Be careful of too much Q. The response of the detector will become way too slow, Dave. * * *

 

[Anonymous]

Hi Dave,
WHEW!!!!
g

 

[Anonymous]

Hi all,
This is the basic diagram Dave emailed.
Eric.

 

[Anonymous]

Hi Dave
Thanks you just coured my headache, very impresive filter and in my more 20 years with electronics I have not even heard about it.
Thanks a lot
Mark

 

[Anonymous]

Hi Dave and all,
I

 

[Anonymous]

Eric,
You are dead right as to what the filter does. It is indeed possible to delete a number of the capacitors and use only the ones needed. I did not bring this up before as it would have caused confusion. Here is the heart of the matter, and how to use the filter. The coil amplifier uses two stages of amplification with a comb filter between the the first and second stages. The comb filter removes noise and interference from the output of the first amplifier. This stops the second amplifier from overloading in the presence of a strong noise source. By setting the gains of the two amplifiers correctly, you can now amplify the received signal to a much higher level than is possible with an untuned amplifier. The high gain of many PI amplifiers I have seen, caused them to output square waves when the coil got near a strong source of interference. The dual comb tuned amplifier allows much more amplification than a regular PI can ever hope to provide. It is also of course an order of magnitude easier to work on a PI design which provides a response which is free of noise. While I have to admit that one can use a differential input amplifier and a number of other methods to reduce the noise problem, the above method is very difficult to match.

 

[Anonymous]

Hi Dave
What about using different sizes af capacitors, I mean why not chose some bigger ones in the period you expect to be zero's ?.
Mark

 

[Anonymous]

Mark, My hat is off to you.
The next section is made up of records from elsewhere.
Computed values

formula & symmetry & system & experiment & method & computed band gap [eV] \\
\hline
monoclinic ordered TaGe0.75Sn0.25 & Pm, no. 6 & - & - & HISS+SOC & 0.00 \\
monoclinic ScNbO4 & P21/c, no. 14 & - & ScNbO4 (monoclinic wolframite-type, P2/c): band gap 4.8 eV (powder, UV-vis diffuse reflectance) & DFT-HSE06 & 3.49 \\
A15 Zr3Sn & Pm-3n & - & band gap 0 eV (A15, a metal, no gap) & MS-B86bl & 0.00 \\
trigonal Ge2Si & P-3m1, no. 164 & ε_biax = -0.75% in the (0001) plane & - & r2SCANh & 1.02 \\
Computed values

[GGA-PBEsol] Ca₂LuNi₇P₃ in I4̄m2, no. 119, constrained to the Ca₂LuPt₇P₃ lattice: theoretical band-gap energy = 0.00 eV
[EAM (force field)] W, [110] axis strained uniaxially by -0.5%: E_strain = 0.498 meV per atom, axial stress under uniaxial loading (tensile positive) = -2.065 GPa
[HSEsol] Heusler TiFe2Sn in Fm-3m: theoretical smallest valence-to-conduction band gap at the same k-point = 1.520 eV
[PET-OMat-S (machine-learned potential)] RbTlZn2P2 in P-3m1: G_Hill = 20.58 GPa, Young's modulus (Voigt–Reuss–Hill average) = 51.90 GPa, C11 = 94.56 GPa, C12 = 31.38 GPa, C13 = 16.27 GPa, C33 = 41.49 GPa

formula; system; functional; remark; result
monoclinic ZrO2(001) with a bridging hydroxyl coverage of 7.5 OH/nm²; reaction O-H* + SiMe3(NMe2) → O-SiMe3* + HNMe2 (first ligand exchange), 1.07 nm² surface cell; HSE06-D3(BJ)//r2SCAN+rVV10; r2SCAN+rVV10 missed its lab check on barriers; "E_a (relative to the adsorbed state) 0.75 eV; ΔE_TS with reactants at infinite separation as reference -0.31 eV; reverse reaction barrier relative to the adsorbed product state 1.33 eV; effective energy barrier including the desorption step (largest climb from any state to any later state) 0.75 eV"
H:Si0.5Ge0.5(100)-(2×1) with both atoms of every dimer singly H-terminated; "surface Si atom (bonded to H, Si and Ge, and to Cl of the adsorbate; level with the adsorbate-free surface's top heavy atom) beside reacted GeCl4 (split into Cl3Ge (on Ge) and Cl (on Si)), surface coverage 0.82 nm⁻²"; r2SCAN ΔSCF on r2SCAN+rVV10 geometries; "its lab check passed, but had no case like this; one random arrangement of the alloy; other products may be lower"; "Si 2p3/2 BE (vs. E_vac of the adsorbate-free surface, one-point calibration to experiment) 105.00 eV; Si 2p3/2 relative binding energy (substrate line set to zero) 1.04 eV; Si 2p3/2 CLS in the initial-state approximation, relative to the substrate peak 0.55 eV; final-state relaxation term in BE(Si 2p3/2) − BE(substrate Si 2p3/2) 0.49 eV"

Your idea is a good one. The sections of the filter corresponding to the part of the waveform that you expect to change rapidly could have small capacitors while the sections where only small changes are expected could have larger caps. You could also use more than two values of capacitors for a graded response. Congratulations, you just invented a sub cycle Q Vs time filter! How about this, A PI using a microprocessor could select different R values for the filter by addressing an added multiplexer which switches the resistor value. This would give a variable Q control to a plurality of filter positions. The micro could do this under program control based on what it is measuring from the signal *** Most of my detectors have been of the induction balance type. The comb filter is very nice as it does not mess up the received signal phases. I use two modified comb filters. One passes only the in phase components of the signal and the other passes only the quadrature signal components. The signals correspond to the R and X signals which are normaly seperated by synchronous demodulators. This is a great way to build a multi-frequency machine as the clock tunes the filter. You do however have to change the input resistor to compensate for the change in Q with frequency. A really powerful use for the comb filter is to use it as a notch filter. The input signal goes to both the filter and an inverting amplifier with a gain of -1. The output of the filter is summed with the amplifiers output. This provides a notch which unlike any other filter, will remove any repeating waveform. Very complex repeating waveforms can be notched out this way. Using this method it should be possible to filter a PI's response with a high Q comb filter and sum the filters output with the inverted direct signal leaving you with only the change in the PI's response as the coil moves over a target. I have not tried this and I dont know if it would be of any practicle use? I have included it only as an illustration as to the possibilities of this type of filter. However, it might be an idea for a PI motion detect mode? Let's keep the ideas coming. I will post a full schematic of the comb filter as soon as I get a chance, Dave. * * *

 

[Anonymous]

Hi Dave
I am glad you like my idea about using different sizes of capacitors. Yes, the idea using a microprocessor to tune the filter by R or C (or both) value should be possible and might be what we all are looking for (readISCRIMINATION). So thanks again for bringing a good brain exercise into this forum after a long summer vacation.
Mark

 

[Anonymous]

Hi Mark and Dave,
All sorts of possibilities come to mind. You only need closely spaced samples to resolve the front part of the waveform. As the waveform decays the sample width could increase accordingly, in fact, this is a technique used in Time Domain Electromagnetics for mineral prospecting. Taking your 32 position switch, the sampling could be done in a binary progression where each sample was twice the length of the previous one. Say the clocking was such that the first position on the switch had a duration of 10uS; this could be the delay after the end of the TX period. Position 2 would also be 10uS and would be the first sample. Position 3 would be strapped to position 4 to give a 20uS sampling period. Position 5 would be strapped to 6,7 and 8, while position 9 would be strapped to all positions up to 16. 17 would then go right through to 32. As the duration of each total sample is twice that of the previous, the time constant has to be adjusted so that all five are equal. This could be done by increasing the capacitor value in each stage. e.g. 0.1, 0.2, 0.4, 0.8, 1.6uF. For higher resolution, you could use a simple 1x, 2x, 3x, 4x....7x progression, leaving 3 unused positions at the end.
Eric.